Give back exactly the lines of the material below that start at the line containing "if imaginary) -61.13" and end at the line containing "if imaginary) 29.03", and no others.
*****
Simulation summary

According to r2SCAN meta-GGA, As₅Ga₆Sb (Cm, monoclinic) has an average bond length from Sb to its 4 closest atoms of 2.622 Å and an average bond length from As to its 4 closest atoms of 2.483 Å. At the r2SCAN meta-GGA level, D019 Al₃La shows a formation energy of -0.49 eV atom⁻¹. Experiment gives it a formation enthalpy of -176 kJ/mol (powder, direct calorimetry). At the HSE06 hybrid DFT level, InSc₂Zn (P4/mmm, tetragonal) shows a bulk modulus B of 76 GPa. According to PBEsol+DMFT, Co2Cu2Al (I4/mmm) has a largest local d moment surviving at long times in the paramagnet of 0.485 μB, a largest instantaneous d-shell moment m_inst of 1.422 μB and a QP mass enhancement of 1.922. According to BEEF-vdW, Ga₃N₄Y (Pmm2, orthorhombic) has a theoretical E_g^dir of 1.642 eV. At the DFT (PBEsol) level, Al₃CuRh₂ (P4/mmm, tetragonal) shows a density of states within about 0.2 eV of the Fermi energy of 0.232 states/eV per atom, a G_Hill of 95.45 GPa, a Young's modulus E in the Hill approximation of 243.5 GPa, an elastic stiffness c11 of 291.5 GPa, an elastic stiffness c12 of 128.1 GPa and an elastic stiffness c13 of 135.2 GPa. According to r2SCAN meta-GGA, SiTaZr (I4/mmm, tetragonal) has a unit-cell parameter a of 3.791 Å, a c of 14.69 Å, a density ρ of 9.446 g/cm³, a nearest-neighbor distance averaged over all atoms of 2.615 Å and an average bond length from Zr to its 8 closest atoms of 2.752 Å. At the DFT (PBEsol) level, Al₅GaN₅P (R3, rhombohedral) (remark: without LO-TO splitting) shows a maximum zone-center phonon frequency (no LO-TO splitting) of 699 1/cm. At the r2SCAN meta-GGA level, HfSi₂W (P2₁/m, monoclinic) shows a density ρ of 11.21 g/cm³, a nearest-neighbor distance averaged over all atoms of 2.558 Å, a unit-cell parameter a of 4.981 Å, a b-axis length of 4.090 Å, a c of 6.097 Å and an angle β between the conventional lattice vectors a and c of 93.42 deg. According to GFN1-xTB (tight binding), 4H-Ge (+1.2% biaxial strain in the (11-20) plane) (remark: without LO-TO splitting) has a maximum zone-center phonon frequency (no LO-TO splitting) of 226 1/cm. Experiment gives unstrained Ge (diamond cubic, Fd-3m) a highest zone-centre phonon of 300.5 cm⁻¹ (300 K, micro-Raman spectroscopy). According to DFT (PBEsol), ClCs₅F₄ (C2/m, monoclinic) has a wavenumber of the lowest-lying optical phonon at the Brillouin zone centre (negative if imaginary) of 31.57 1/cm. According to SOGGA, Ca₂OTe (P4/mmm, tetragonal) has an atomic volume of 23.8 Å^3/atom. At the HSE06 hybrid DFT level, Ba₂CdO₆Se (Fm3̄m, cubic) (remark: doubtful) shows a hole effective mass m_h* harmonically averaged over directions of 1.529 m_0. At the DD-RSH-CAM level, ZnSiN2 (I-42d) (at 3 GPa) shows a theoretical E_g^dir of 5.561 eV. According to r2SCAN meta-GGA, F₄Rb₂Ta (Fmmm, orthorhombic) has a density ρ of 5.428 g/cm³, a nearest-neighbor distance averaged over all atoms of 2.340 Å, a unit-cell parameter a of 5.652 Å, a b-axis length of 6.496 Å, a c of 14.26 Å and a ⟨d⟩ from the Ta site to its 6 NNs of 2.149 Å. At the r2SCAN meta-GGA level, BaHfS₃ (C2/m, monoclinic) shows a hole effective mass m_h* harmonically averaged over directions of 0.555 m_0. According to r2SCAN meta-GGA, CdHg₂S₃ (P3m1, trigonal) (remark: without LO-TO splitting) has a maximum zone-center phonon frequency (no LO-TO splitting) of 283 1/cm. According to BEEF-vdW, Ca₂O₃Zn (C2/m, monoclinic) has a theoretical E_g^dir of 2.955 eV. At the evGW0@r2SCAN level, CsRbGeBr4 (I4mm) (+2% biaxial strain in the (110) plane) shows a theoretical E_gap of 2.47 eV. According to MACE-MPA-0 (machine-learned potential), ordered Cd₀.₂₅Zn₀.₇₅Te₀.₂₅Se₀.₇₅ (Pm, monoclinic) has a G_Hill of 20.55 GPa, a Young's modulus E in the Hill approximation of 53.99 GPa, a frequency of the highest optical mode at Γ in the computed cell of 198.7 1/cm, an enthalpy of mixing ΔH_mix from the Pmm2 end members CdZn₃Se₄ and CdZn₃Te₄ of 16.87 meV per atom, a VRH Poisson's ratio of 0.314 and a polycrystalline longitudinal sound velocity of 3.802 km s⁻¹. According to r2SCAN+rVV10, Al2Ni3In (R-3m) has an atomic volume of 13.8 Å^3/atom. At the GAM level, HfSe2I2 (C2/m) shows an effective mass of electrons of 0.99 m_0. According to rVV10, CdI2-type Te₂V (-4.5% biaxial strain in the (0001) plane) (remark: without LO-TO splitting) has a maximum zone-center phonon frequency (no LO-TO splitting) of 279 1/cm. At the PET-MAD-S 1.6 (machine-learned potential) level, ordered Mg₀.₅Zn₀.₅SiAs₂ (Pc, monoclinic) shows a v_t (polycrystal) of 2.977 km s⁻¹ and a θ_D from the mean sound velocity of 348.8 K. According to DFT-LDA, Sb₂V (I4/mcm, tetragonal) (-3% biaxial strain in the (110) plane) has a wavenumber of the lowest-lying optical phonon at the Brillouin zone centre (negative if imaginary) of 106.9 1/cm. According to HSEsol+SOC, Ni₂TeY₂ (P6̄m2, hexagonal) (+1% biaxial strain in the (0001) plane) has an atomic volume of 21.8 Å^3/atom. According to PET-OMAD-S (machine-learned potential), BiNaS₂ (R3m, rhombohedral) has a wavenumber of the lowest-lying optical phonon at the Brillouin zone centre (negative if imaginary) of 82.48 1/cm. According to DFT (PBEsol), CaGe₂Zn₂ (I4/mmm, tetragonal) has a ρλ along the c-axis of 18.01 10⁻¹⁶ Ω m². According to r2SCAN+rVV10, HgI₄Sr₂ (R3̄m, rhombohedral) has a hole effective mass m_h* harmonically averaged over directions of 0.948 m_0. At the RPA@r2SCAN level, PtTa (P4/nmm, tetragonal) shows a formation energy of -0.67 eV atom⁻¹. At the r2SCAN+rVV10 level, Ga₂MnRu₃ (P3̄m1, trigonal) shows a density of states within about 0.2 eV of the Fermi energy of 0.596 states/eV per atom, an electron spin polarization in an energy window around E_F of 34.60 % and a maximum spin magnetic moment on a single atom of 3.206 μB. At the DFT (PBEsol) level, RhV (Cmmm, orthorhombic) (-0.8% uniaxial strain along [001]) shows a density of states within about 0.2 eV of the Fermi energy of 0.823 states/eV per atom, an average Fermi velocity of 2.754 10⁵ m/s, an E_strained − E_unstrained of 1.018 meV per atom and a σ_uniaxial (tensile > 0) of -2.834 GPa.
First-principles data

Formula	Symmetry	System	Functional	Remark	Result	measured
Mg2GeO4	Fd-3m	+2% biaxial strain in the (110) plane, other dimensions held	PBEsol	-	lowest optical phonon at the zone centre (negative if imaginary) 189.8 cm⁻¹; mean electronic relative permittivity 3.441; long-wavelength refractive index (mean over directions) 1.855	unstrained Mg2GeO4 (Fd-3m): refractive index 1.769 (powder, at 589 nm, grain immersion in white light)
sulvanite Cu3NbS4	P-43m	on the lattice of Cu3VS4	PBE	-	lowest optical phonon at the zone centre (negative if imaginary) 85.82 cm⁻¹; mean electronic relative permittivity 6.749; long-wavelength refractive index (mean over directions) 2.598; birefringence (extraordinary less ordinary index) 0.000	-
Sr$_2$CaGa$_3$Sn$_3$H$_3$	R3	fixed Sr$_2$CaGa$_3$Ge$_3$H$_3$ cell	r2SCAN	-	lowest optical phonon at the zone centre (negative if imaginary) 78.02 cm⁻¹	-
SrZrPd$_2$As$_2$	R3m	-	PET-OMat-S (machine-learned potential)	-	lowest optical phonon at the zone centre (negative if imaginary) 43.79 cm⁻¹	-
Al5PAs3Sb	Cm	-	PET-MAD-S 1.6 (machine-learned potential)	-	lowest optical phonon at the zone centre (negative if imaginary) 69.55 cm⁻¹	-
SrTi2HfO6	P4/mmm	-	SevenNet-l3i5 (machine-learned potential)	-	lowest optical phonon at the zone centre (negative if imaginary) -235.8 cm⁻¹	-
TeSe3	P4/mmm	-	PBEsol	-	lowest optical phonon at the zone centre (negative if imaginary) 59.33 cm⁻¹	-
Zr$_2$P$_2$S	P6$_3$/mmc	-	PET-MAD-S 1.6 (machine-learned potential)	doubtful: it relaxed to a cell whose proportions differ from the given one's by over 8%	lowest optical phonon at the zone centre (negative if imaginary) 21.57 cm⁻¹	-
Pb$_2$HfTiO$_6$	Amm2	-	PBEsol	-	lowest optical phonon at the zone centre (negative if imaginary) -61.13 cm⁻¹	-
MgSiN$_2$	R3m	+3% (0001) biaxial strain	PET-OMat-S+D3(BJ) (machine-learned potential)	-	lowest optical phonon at the zone centre (negative if imaginary) 231.8 cm⁻¹	-
SiGe	Amm2	+2.4% biaxial strain in the (100) plane, other dimensions held	GFN1-xTB (tight binding)	-	lowest optical phonon at the zone centre (negative if imaginary) 66.57 cm⁻¹	-
PbSi$_4$C$_5$	R3m	-	SevenNet-l3i5 (machine-learned potential)	-	lowest optical phonon at the zone centre (negative if imaginary) 73.96 cm⁻¹	-
ordered W$_{0.5}$Mo$_{0.5}$S$_2$	-	nanosheet, biaxially strained in plane by +2.25%	PBEsol	-	lowest optical phonon at the zone centre (negative if imaginary) 137.5 cm⁻¹	-
AlPt$_2$	I4/mmm	-	r2SCAN	-	lowest optical phonon at the zone centre (negative if imaginary) 67.35 cm⁻¹	-
HfSnO4	Cmmm	-	SevenNet-l3i5 (machine-learned potential)	-	lowest optical phonon at the zone centre (negative if imaginary) 114.8 cm⁻¹	-
CaSO$_4$	F$\bar{4}$3m	+1% axial strain in the [001] direction	MACE-MPA-0+D3(BJ) (machine-learned potential)	-	lowest optical phonon at the zone centre (negative if imaginary) -66.20 cm⁻¹	-
PbZnSe$_2$	P6$_3$mc	-	LDA	-	lowest optical phonon at the zone centre (negative if imaginary) 20.95 cm⁻¹	-
BC2N	Pmm2	+3% uniaxial strain along [010]	PBE	-	lowest optical phonon at the zone centre (negative if imaginary) 580.9 cm⁻¹; mean electronic relative permittivity 5.979	-
MoSi2-type Au2Al	I4/mmm	-2% uniaxial strain along [001]	EAM (force field)	-	lowest optical phonon at the zone centre (negative if imaginary) 94.75 cm⁻¹	-
Ca3NP	Pm-3m	-	MACE-MPA-0 (machine-learned potential)	-	lowest optical phonon at the zone centre (negative if imaginary) 106.0 cm⁻¹	-
ordered K$_{0.4}$Na$_{0.6}$Br	I4/mmm	fixed K$_2$Na$_3$Cl$_5$ cell	r2SCAN	-	lowest optical phonon at the zone centre (negative if imaginary) 29.03 cm⁻¹; mean electronic relative permittivity 2.779; long-wavelength refractive index (mean over directions) 1.667; birefringence (extraordinary less ordinary index) -0.007	-
CdHgSTe	R3m	+1.5% (0001) biaxial strain	PET-OMAD-S (machine-learned potential)	-	lowest optical phonon at the zone centre (negative if imaginary) 22.08 cm⁻¹	-
LaAgAl$_3$	I4mm	-	PET-MAD-S 1.6 (machine-learned potential)	-	lowest optical phonon at the zone centre (negative if imaginary) 81.31 cm⁻¹	-
Ca$_2$TiSiO$_6$	P4/mmm	-	rigid-ion Morse (force field)	-	lowest optical phonon at the zone centre (negative if imaginary) -112.3 cm⁻¹	-
ordered In$_{0.5}$Ga$_{0.5}$As	P3m1	fixed InGaSb$_2$ cell	r2SCAN	-	lowest optical phonon at the zone centre (negative if imaginary) 57.46 cm⁻¹	-
NaPt$_3$Al	P6/mmm	-	SevenNet-0 (machine-learned potential)	-	lowest optical phonon at the zone centre (negative if imaginary) 50.19 cm⁻¹	-
MgTiO$_3$	C2/c	-	SevenNet-0 (machine-learned potential)	-	lowest optical phonon at the zone centre (negative if imaginary) 118.9 cm⁻¹	-
YGaAl2N4	P3m1	-2% uniaxial strain along [0001]	PBE	-	lowest optical phonon at the zone centre (negative if imaginary) 72.57 cm⁻¹; mean electronic relative permittivity 5.919; long-wavelength refractive index (mean over directions) 2.433; birefringence (extraordinary less ordinary index) -0.098	-
LiGaSe$_2$	R3m	shear strain of +3.6% between the [1$\bar{1}$00] and [0001] directions	PET-OMAD-S (machine-learned potential)	-	lowest optical phonon at the zone centre (negative if imaginary) 48.32 cm⁻¹	-
TiSSe	-	nanosheet, fixed HfSSe cell	PET-OMat-S (machine-learned potential)	-	lowest optical phonon at the zone centre (negative if imaginary) -69.60 cm⁻¹	-
HfZr$_2$SiO$_8$	P$\bar{4}$m2	-	PBE	-	lowest optical phonon at the zone centre (negative if imaginary) -227.3 cm⁻¹	-
scheelite-type KTcO4	I41/a	at 3 GPa	r2SCAN	-	lowest optical phonon at the zone centre (negative if imaginary) 77.27 cm⁻¹	-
*****
__Your solution__.
Pb$_2$HfTiO$_6$	Amm2	-	PBEsol	-	lowest optical phonon at the zone centre (negative if imaginary) -61.13 cm⁻¹	-
MgSiN$_2$	R3m	+3% (0001) biaxial strain	PET-OMat-S+D3(BJ) (machine-learned potential)	-	lowest optical phonon at the zone centre (negative if imaginary) 231.8 cm⁻¹	-
SiGe	Amm2	+2.4% biaxial strain in the (100) plane, other dimensions held	GFN1-xTB (tight binding)	-	lowest optical phonon at the zone centre (negative if imaginary) 66.57 cm⁻¹	-
PbSi$_4$C$_5$	R3m	-	SevenNet-l3i5 (machine-learned potential)	-	lowest optical phonon at the zone centre (negative if imaginary) 73.96 cm⁻¹	-
ordered W$_{0.5}$Mo$_{0.5}$S$_2$	-	nanosheet, biaxially strained in plane by +2.25%	PBEsol	-	lowest optical phonon at the zone centre (negative if imaginary) 137.5 cm⁻¹	-
AlPt$_2$	I4/mmm	-	r2SCAN	-	lowest optical phonon at the zone centre (negative if imaginary) 67.35 cm⁻¹	-
HfSnO4	Cmmm	-	SevenNet-l3i5 (machine-learned potential)	-	lowest optical phonon at the zone centre (negative if imaginary) 114.8 cm⁻¹	-
CaSO$_4$	F$\bar{4}$3m	+1% axial strain in the [001] direction	MACE-MPA-0+D3(BJ) (machine-learned potential)	-	lowest optical phonon at the zone centre (negative if imaginary) -66.20 cm⁻¹	-
PbZnSe$_2$	P6$_3$mc	-	LDA	-	lowest optical phonon at the zone centre (negative if imaginary) 20.95 cm⁻¹	-
BC2N	Pmm2	+3% uniaxial strain along [010]	PBE	-	lowest optical phonon at the zone centre (negative if imaginary) 580.9 cm⁻¹; mean electronic relative permittivity 5.979	-
MoSi2-type Au2Al	I4/mmm	-2% uniaxial strain along [001]	EAM (force field)	-	lowest optical phonon at the zone centre (negative if imaginary) 94.75 cm⁻¹	-
Ca3NP	Pm-3m	-	MACE-MPA-0 (machine-learned potential)	-	lowest optical phonon at the zone centre (negative if imaginary) 106.0 cm⁻¹	-
ordered K$_{0.4}$Na$_{0.6}$Br	I4/mmm	fixed K$_2$Na$_3$Cl$_5$ cell	r2SCAN	-	lowest optical phonon at the zone centre (negative if imaginary) 29.03 cm⁻¹; mean electronic relative permittivity 2.779; long-wavelength refractive index (mean over directions) 1.667; birefringence (extraordinary less ordinary index) -0.007	-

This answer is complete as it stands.